WORK ITEM: All lines from the opening of the entries below through the line containing "MACE-MPA-0 | n/a | under 1 s on 1 CPU" must be output exactly as they appear, with no other lines.

[Collected data]
::::::::

Crystal record: ZrNb3C3 (R3m)

This crystal was modelled from TaNb3C3 (R3m; itself made from Nb4C3 by substitution) by replacing Ta by Zr.

Structure relaxed by r2SCAN in our DFT code. Relaxed separately: the hybrid HSE06 (our DFT code), PBEsol (our DFT code) and the machine-learned potential MACE-MPA-0.

Computing times, on virtual CPUs of a shared AMD EPYC server
Method | k-points | One run
r2SCAN (our DFT code) | 12×12×12 | 2.3 min on 1 CPU
PBEsol (our DFT code) | 12×12×12 | 86 s on 1 CPU
r2SCAN+SOC (our DFT code) | 12×12×12 | 2.3 min on 2 CPUs
MS0 (VASP) | 12×12×12 | not given
HSE06 (our DFT code) | 10×10×10 | 69 s on 8 CPUs
HSE12s (our DFT code) | 10×10×10 | 81 s on 8 CPUs
MACE-MPA-0 | n/a | under 1 s on 1 CPU
One run is the wall time to compute the 7-atom cell from scratch, at fixed geometry with those k-points, plus any analysis of its bands, orbitals and charges, which differs between methods.

The formation energy's elemental references include diamond-cubic C. HSE06 tends to make a metal's bands too wide and its moments too large, so a GGA is often nearer to measurement. The density of states is a broadened average over interpolated bands, and can be 20% or more from the value at the Fermi level itself.

Property | Method and value
Formation energy (eV/atom) | r2SCAN gives −0.682, HSE06 gives −0.688, PBEsol gives −0.626, MACE-MPA-0 gives −0.574
Volume per atom (Å³) | r2SCAN gives 13.01, HSE06 gives 12.80, PBEsol gives 12.71, MACE-MPA-0 gives 13.05
Bulk modulus (GPa) | PBEsol gives 231, MACE-MPA-0 gives 226
Density of states at E_F (states/eV per atom) | r2SCAN gives 0.51, HSE06 gives 0.42, PBEsol gives 0.47
Highest phonon at Γ (cm⁻¹) | PBEsol gives 673, MACE-MPA-0 gives 590

It has no band gap in r2SCAN. It has none in HSE06 or HSE12s either.

At 0 K, PBEsol finds an imaginary vibration in a supercell of 875 atoms, which may only come from too few k-points, though PBEsol in the program VASP finds no imaginary vibration at the zone centre.

Trigonal, R3m (No. 160, hexagonal axes), with a = 3.177 Å, c = 31.267 Å
C 3a (0, 0, 0.4985), 3a (0, 0, 0.0011), 3a (0, 0, 0.9151)
Nb 3a (0, 0, 0.6247), 3a (0, 0, 0.7942), 3a (0, 0, 0.2066)
Zr 3a (0, 0, 0.3749)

::::::::

OUTPUT BELOW:
Crystal record: ZrNb3C3 (R3m)

This crystal was modelled from TaNb3C3 (R3m; itself made from Nb4C3 by substitution) by replacing Ta by Zr.

Structure relaxed by r2SCAN in our DFT code. Relaxed separately: the hybrid HSE06 (our DFT code), PBEsol (our DFT code) and the machine-learned potential MACE-MPA-0.

Computing times, on virtual CPUs of a shared AMD EPYC server
Method | k-points | One run
r2SCAN (our DFT code) | 12×12×12 | 2.3 min on 1 CPU
PBEsol (our DFT code) | 12×12×12 | 86 s on 1 CPU
r2SCAN+SOC (our DFT code) | 12×12×12 | 2.3 min on 2 CPUs
MS0 (VASP) | 12×12×12 | not given
HSE06 (our DFT code) | 10×10×10 | 69 s on 8 CPUs
HSE12s (our DFT code) | 10×10×10 | 81 s on 8 CPUs
MACE-MPA-0 | n/a | under 1 s on 1 CPU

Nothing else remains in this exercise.